Taipei, April 24 (CNA) An exhibition tracing the surrealism movement and its development over the past 100 years is set to open in Taipei on Saturday.

The exhibition, titled "Surrealism: Worlds in Dialogue," at the Taipei Fine Arts Museum, will run until Aug. 30, and is the third stop on an international tour, following shows in Germany and Finland, museum director Loh Li-chen (駱麗真) said at a press conference Friday.

It features more than 120 works by nearly 60 internationally renowned artists and filmmakers, including René Magritte and David Lynch, with exhibits ranging from paintings, sculptures and photographs to films.

Among them are works not previously shown in Germany and Finland, such as "I Shop Therefore I Am" by American artist Barbara Kruger, Loh said.

"I hope that in this exhibition, you will put aside past understandings and re-perceive what we are familiar with at the intersection of dream and reality, discovering new ways of seeing," she said.

A sculpture is displayed at an exhibition in Taipei on Friday. CNA photo April 24, 2026
A sculpture is displayed at an exhibition in Taipei on Friday. CNA photo April 24, 2026

The exhibition was launched in Germany in 2024 to mark the centennial of the "Manifesto of Surrealism" by French writer André Breton, according to the museum's press statement.

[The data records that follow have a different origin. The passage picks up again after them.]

GaRb4N3 (P42/mmc, no. 131), (1 0 0) face by ML-r²SCAN -> surface energy 0.18 J/m2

Crystal  Space group  Case  Theory  Remark  Result
cubic Lu2O3(110)/trigonal HfS2(0001) heterointerface  -  -  ML-r2SCAN+rVV10 with HSE06 band edges  -  valence band offset Ev(Lu2O3) − Ev(HfS2) 0.36 eV
GaSb/Ga0.25Al0.75Sb interface, strained to InP (001)  -  -  ML-HSE06 + spin-orbit coupling  this method failed a lab check  conduction band offset Ec(Al0.75Ga0.25Sb) − Ec(GaSb) -0.06 eV
P212121 KAs(001) on P63/mmc WSe2(0001)  -  -  ML-r2SCAN+rVV10 with HSE06 band edges  -  valence band offset Ev(KAs) − Ev(WSe2) 1.07 eV
Cs5P3PbO3F18  No. 2  -  ML-r2SCAN+rVV10  -  shear modulus G 7.1 GPa
Ba3PtZrS6  No. 15  Ba vacancy (V_Ba) diffusion, ion charge: 2, path: the easiest  ML-HSE06 on a learned potential's paths  -  diffusion barrier 1.16 eV
amorphous Mg–Ta–Si–O (23.6 at.% Mg, 11.4 at.% Ta, 4.3 at.% Si and 60.7 at.% O)  -  -  ML-r²SCAN  a learned potential made the glass  estimated electronic band gap taking tail states into account 3.99 eV
LaY0.75Al0.25O3/PbTiO3 interface, strained to SrTiO3 (001)  -  -  an ML model of a dielectric-dependent hybrid + spin-orbit coupling  this method failed a lab check  valence band offset Ev(LaAl0.25Y0.75O3) − Ev(PbTiO3) -1.08 eV
Nb3Pt on amorphous ZrO2 with 4.5 O/nm² between them  -  -  ML-r²SCAN  a learned potential made the glass  unrelaxed work of separation 3.60 J/m^2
Machine-learning estimates:

SnPbAu2Se2 (P213) | ML-r2SCAN shifted to the HSE06 gap+SOC | n at 589 nm: 4.29
Cs3HfF7 (Cm) | ML-r2SCAN shifted to the HSE06 gap | n at 589 nm: 1.48
CaGeF6 (P-31c, trigonal) | ML-r2SCAN shifted to the HSE06 gap | n at 589 nm: 1.40
K2LiTl3Cl6 (C2/m, monoclinic) | ML-r2SCAN+rVV10 shifted to the HSE06 gap | n at 589 nm: 1.91
Rb3Eu2NbN4 (C2/c, monoclinic) | ML-r2SCAN shifted to the HSE06 gap | n at 589 nm: 2.32
NiPdF5 (P-1, triclinic) | ML-r2SCAN+U shifted to the HSE06 gap | n at 589 nm: 2.17
Ta10Co5Ge6Rh5Se4 (Pm, monoclinic) | ML-r2SCAN shifted to the HSE06 gap | n at 589 nm: 5.07
Al7TlB2Pd6O27 (R-3, rhombohedral) | ML-r2SCAN shifted to the HSE06 gap | n at 589 nm: 2.50
CsFe(SeO4)2 (R-3) | ML-r2SCAN+U shifted to the HSE06 gap | n at 589 nm: 1.80
ordered K4Sr0.5Ca0.5AsP (P1, triclinic) | ML-r2SCAN+rVV10 shifted to the HSE06 gap | n at 589 nm: 2.93
FeSc2NpO8 (Cmmm, orthorhombic) | ML-r2SCAN+U shifted to the HSE06 gap | n at 589 nm: 2.49
Ti2AgSbI2O6 (C2/c, monoclinic) | ML-r2SCAN shifted to the HSE06 gap | n at 589 nm: 2.56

Mainly inspired by Sigmund Freud's psychoanalytic theories and emerging in the wake of World War I, surrealism refers to a global cultural movement in which artists questioned existing social norms and traditional rational thought.

Noting the omnipresence of first-generation surrealists' works on tote bags, cellphone cases, in popular films and The Simpsons, curator Maximilian Letze said they "have proliferated in popular culture to the extent that we no longer really see them."

English artist Sarah Lucas’ work "Girl." Photo courtesy of Sadie Coles HQ, London
English artist Sarah Lucas’ work "Girl." Photo courtesy of Sadie Coles HQ, London

One of the exhibition's goals is to let visitors "rediscover the incredible radicality of these works" and their contemporary relevance, for which it places first-generation artworks in dialogue with those of later generations, he said.

Letze added that recent scholarship has shed light on the roles of women and female surrealists within art historical discourse, which the exhibition also highlights to present a more balanced picture of the movement.